Shante Wolfe, left, and Tori Sisson walk to get their marriage license at the Montgomery County Probate Office in Montgomery, Ala. on Monday, Feb. 9, 2015. Sisson and Wolfe were the first couple in the county to file their marriage license. Mickey Welsh, Montgomery Advertiser (AP)

The Alabama Supreme Court, including the notoriously homophobic Chief Justice Roy Moore, are being sued by a group of rightwing organizations for not ruling on a same-sex marriage case quickly enough. The groups have filed a formal complaint with state Judicial Inquiry Commission.

Marriage equality court cases have pingponged through the Alabama justice system following a federal court decision legalizing same-sex marriage. After U.S. District Judge Callie Granada’s ruling, Moore issued an administrative order to probate judges to ignore the federal court ruling and to abide by state laws.

After the Supreme Court ruling in favor of marriage equality, the Alabama Supreme Court asked the parties to submit arguments on the “effect of the Supreme Court’s decision on this court’s existing orders in this case.” After a flurry of motions and orders have followed; including another order from Moore falsely claiming that the Supreme Court’s ruling was invalid in Alabama.

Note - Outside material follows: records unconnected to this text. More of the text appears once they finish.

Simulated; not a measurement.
{"formula": "BaSrCdSb2", "space_group": "Cmc2_1", "property": "electric field gradients and quadrupole couplings", "method": {"name": "r²SCAN+rVV10", "program": "dft", "known_error": "In our tests on 74 crystals, 83 quadrupole couplings of various elements lay typically 10% from the measured ones, and within 25% four times in five, though small ones can be far off."}, "notes": ["The gradients are for atoms at rest. Vzz is the tensor's principal value of largest size. A coupling is the size of eQVzz/h, for the isotope's tabulated quadrupole moment Q (Stone, IAEA, INDC(NDS)-0833, 2021). A site's number counts its element's sites in the structure's order.", "Spin–orbit coupling is left out, which can move the gradients at and beside Sb. In our tests it moved some heavy elements' by next to nothing, and Bi's in Bi₂Se₃ by over half.", "The remaining notes are on the crystal's structure and ground state.", "Without spin–orbit coupling, a narrow gap in r²SCAN+rVV10 of a compound of Sb, Te, Hg or Tl can be too wide as well as too narrow.", "With spin–orbit coupling a gap in r²SCAN+rVV10 is usually too narrow, so it needn't be nearer the real one than the gap without."], "caution": "Some of these results are doubtful; see the notes after them.", "structure": {"cell": {"a": 4.838, "b": 18.601, "c": 7.778}, "sites": [["Ba", "4a", 0, 0.2018, 0], ["Sr", "4a", 0, 0.023, 0.3094], ["Cd", "4a", 0, 0.4074, 0.1481], ["Sb", "4a", 0, 0.1669, 0.5499], ["Sb", "4a", 0, 0.4379, 0.5252]], "relaxed_in": "r²SCAN+rVV10", "starting_structure": "a calculated one, made by putting other elements into a structure from the Materials Project or the Crystallography Open Database and relaxing it with the learned potential PET-OMat"}, "values": {"sites": {"Ba": {"Vzz_1e21_V_per_m2": 5.42, "asymmetry": 0.24, "isotope": "137Ba", "quadrupole_coupling_size_MHz": 30.9, "highest_NQR_line_MHz": 15.6}, "Sr": {"Vzz_1e21_V_per_m2": 2.49, "asymmetry": 0.17, "isotope": "87Sr", "quadrupole_coupling_size_MHz": 18.4, "highest_NQR_line_MHz": 3.05}, "Cd": {"Vzz_1e21_V_per_m2": 4.34, "asymmetry": 0.84}, "Sb1": {"Vzz_1e21_V_per_m2": -18.4, "asymmetry": 0.46, "Vzz_axis": "at 84° to its shortest bond (to Cd)", "isotope": "121Sb", "quadrupole_coupling_size_MHz": 241, "highest_NQR_line_MHz": 69.6}, "Sb2": {"Vzz_1e21_V_per_m2": 17.6, "asymmetry": 0.83, "Vzz_axis": "at 36° to its shortest bond (to Cd)", "isotope": "121Sb", "quadrupole_coupling_size_MHz": 232, "highest_NQR_line_MHz": 63.0}}}, "ground_state": {"method": "r²SCAN+rVV10", "program": "dft", "energy_above_hull_meV_per_atom": 0, "magnetic_order": "none"}, "notes_on_the_results": {"notes": ["By Löwdin's projections, Sb1's p orbital along the axis of Vzz holds 1.47 electrons, and the two across it 1.36 each on average; Sb2's p orbital along the axis of Vzz holds 1.32 electrons, and the two across it 1.40 each on average. These counts move charge from anions to cations, so they compare only between sites with like neighbours, and to about 0.03 electron. In our tests an imbalance of under 0.2 electron followed the gradient poorly.", "Where the asymmetry is near 1, Vzz's sign and axis say little."]}, "run_times": {"this_property": ["r²SCAN+rVV10 single point with electric field gradients (10 atoms, 144 k-points): 59 s on 4 vCPUs (Intel Xeon).", "r²SCAN+rVV10 single point (10 atoms, 144 k-points): 69 s on 4 vCPUs (Intel Xeon).", "Together these used 8.5 vCPU-minutes."]}}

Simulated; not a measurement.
{"formula": "Ir3Zn2Ga2", "space_group": "R-3m", "property": "electric field gradients and quadrupole couplings", "method": {"name": "r²SCAN", "program": "our DFT code", "known_error": "In our tests on 74 crystals, 83 quadrupole couplings of various elements lay typically 10% from the measured ones, and within 25% four times in five, though small ones can be far off."}, "notes": ["The gradients are for atoms at rest. Vzz is the tensor's principal value of largest size. A coupling is the size of eQVzz/h, for the isotope's tabulated quadrupole moment Q (Stone, IAEA, INDC(NDS)-0833, 2021). A site's number counts its element's sites in the structure's order. The gradients are calculated with harder PAW data than usual, which can change the gradients at elements other than Ir by about a tenth.", "Spin–orbit coupling is left out, which can move the gradients at and beside Ir. In our tests it moved some heavy elements' by next to nothing, and Bi's in Bi₂Se₃ by over half."], "caution": "Some of these results are doubtful; see the notes after them.", "values": {"sites": {"Zn": {"Vzz_1e21_V_per_m2": -4.28, "asymmetry": 0.0, "isotope": "67Zn", "quadrupole_coupling_size_MHz": 12.6, "highest_NQR_line_MHz": 3.79}, "Ga": {"Vzz_1e21_V_per_m2": 7.94, "asymmetry": 0.0, "isotope": "69Ga", "quadrupole_coupling_size_MHz": 32.8, "highest_NQR_line_MHz": 16.4}}}, "structure": {"cell": {"a": 4.248, "c": 20.109}, "sites": [["Ir", "3a", 0, 0, 0], ["Ir", "6c", 0, 0, 0.2567], ["Zn", "6c", 0, 0, 0.1315], ["Ga", "6c", 0, 0, 0.3881]], "relaxed_in": "r²SCAN", "starting_structure": "a calculated one from the Alexandria database"}, "ground_state": {"method": "r²SCAN", "program": "our DFT code", "energy_above_hull_meV_per_atom": 109, "magnetic_order": "none"}, "notes_on_the_results": {"notes": ["At Ir1, a coarser mesh of k-points changes the gradient by 10%.", "By Löwdin's projections, Ir1's d orbitals hold 8.19 electrons, and dxy + dx²−y² − (dxz + dyz)/2 − dz² is −0.07, with z along the axis of Vzz; Ir2's d orbitals hold 8.35 electrons, and dxy + dx²−y² − (dxz + dyz)/2 − dz² is −0.05, with z along the axis of Vzz. These counts move charge from anions to cations, so they compare only between sites with like neighbours, and to about 0.03 electron. A positive imbalance makes Vzz more positive, but uneven p orbitals, which aren't counted, often outweigh it.", "The gradient at Ir1 and Ir2 is less sure than the known error says. In our repeats of gradients over 0.3 × 10²¹ V/m² that passed our other checks, our DFT code's and VASP's sizes differed by over a quarter at 17 of 48 sites of Ni and 12 of 44 of Ir, against 4% of all others.", "At Zn and Ga, a coarser mesh of k-points may change the gradient by up to a quarter, or by 0.04 × 10²¹ V/m² where it is small."]}, "run_times": {"this_property": ["Our DFT code, r²SCAN single point with electric field gradients (7 atoms, 4,000 k-points, 800 eV cutoff): 66 s on 16 vCPUs (Intel Xeon).", "Our DFT code, r²SCAN single point with electric field gradients (7 atoms, 2,048 k-points, 800 eV cutoff): 2.2 min on 4 vCPUs (Intel Xeon).", "Our DFT code, r²SCAN single point (7 atoms, 864 k-points): 24 s on 4 vCPUs (Intel Xeon).", "Together these used 28 vCPU-minutes."]}}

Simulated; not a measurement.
{"formula": "LaRh2O6", "space_group": "P-31m", "property": "a calculation that gave no result", "of": {"calculation": "a fit to the energies of spin orders", "settings": {"transition": "Néel"}}, "method": {"name": "a fit to the energies of spin orders, for the crystal as relaxed in r²SCAN", "program": "The DFT code for the ground state"}, "notes": ["The remaining notes are on the crystal's structure and ground state.", "r²SCAN can choose the wrong magnetic order, or give one to a crystal that really has none."], "caution": "Some of these results are doubtful; see the notes after them.", "structure": {"cell": {"a": 5.188, "c": 5.146}, "sites": [["La", "1a", 0, 0, 0], ["Rh", "2d", "1/3", "2/3", 0.5], ["O", "6k", 0.3691, 0, 0.2916]], "relaxed_in": "r²SCAN", "starting_structure": "a calculated one from the Alexandria database"}, "ground_state": {"method": "r²SCAN", "program": "dft", "energy_above_hull_meV_per_atom": 62, "magnetic_order": "antiferromagnetic"}, "notes_on_the_results": {"notes": ["Those differ slightly, which adds to the error of any difference between the runs, and can by itself fail a check.", "The calculation in r²SCAN gave no ordering temperature. The couplings were to be fitted to the energies of collinear orders. 13 runs were made, in cells of up to 18 atoms, of which 6 are left out, for moments that changed their sizes or directions. The k-meshes have 72 to 216 points. That leaves too few to fix the couplings, so there are no values. Spins that turn over or change size with their order don't follow a Heisenberg model.", "The remaining notes are on the crystal's structure and ground state.", "Without a U, the gap in r²SCAN of a compound with moments on an open d shell can be several times too narrow.", "The ground state leaves out spin–orbit coupling, which is strong on Rh, and can change or remove the moments, and with them the order and any gap."]}, "run_times": {"this_calculation": ["r²SCAN single point, 5 runs (spin-polarised): from 14 s (9 atoms, 6×6×6 k-mesh) to 18 s (18 atoms, 108 k-points) on 4 vCPUs (AMD EPYC), summing to 83 s.", "r²SCAN single point, 9 runs (18 atoms, spin-polarised): from 7 s (90 k-points) to 15 s (72 k-points) on 16 vCPUs (AMD EPYC), summing to 89 s.", "r²SCAN single point, 3 runs (spin-polarised): from 86 s (9 atoms, 6×6×6 k-mesh) to 2.4 min (18 atoms, 108 k-points) on 4 vCPUs (AMD EPYC), summing to 6.0 min.", "Together these used 53 vCPU-minutes."]}}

“There was a lot of confusion in the state,” Moore said after issuing his January order. “That confusion results in disorder. As the administrative head of the judicial [branch in Alabama], my duty is to clarify. All I’m saying in this order, is that until there is a further decision by the [state] Supreme Court, the existing orders remain in full force.”

“While we have confidence in the wisdom and the integrity of the honorable justices on the Alabama Supreme Court, we cannot but acknowledge that such confidence weakens with each passing day that leaves [the case] unresolved,” the complaint reads. “Failure of the Alabama Supreme Court to rule expeditiously in API – despite their own request for briefs, an emergency petition, and a petition for declaratory order in a critical time of legal conflict, suggests nothing less than a dereliction of duty to constituents and other elected officials who are looking to the court for direction. Canon 3 (Canons of Judicial Ethics) was no doubt established to prevent this this kind of extended silence and the negative effect such silence has had in the State of Alabama.”

The Barbour County Tea Party, Alabama Patriots, Rainy Day Patriots, Conservative Christians of Alabama, Common Sense Campaign, Christian Development and Renewal Ministries and several ministers signed on to the complaint according to World Net Daily.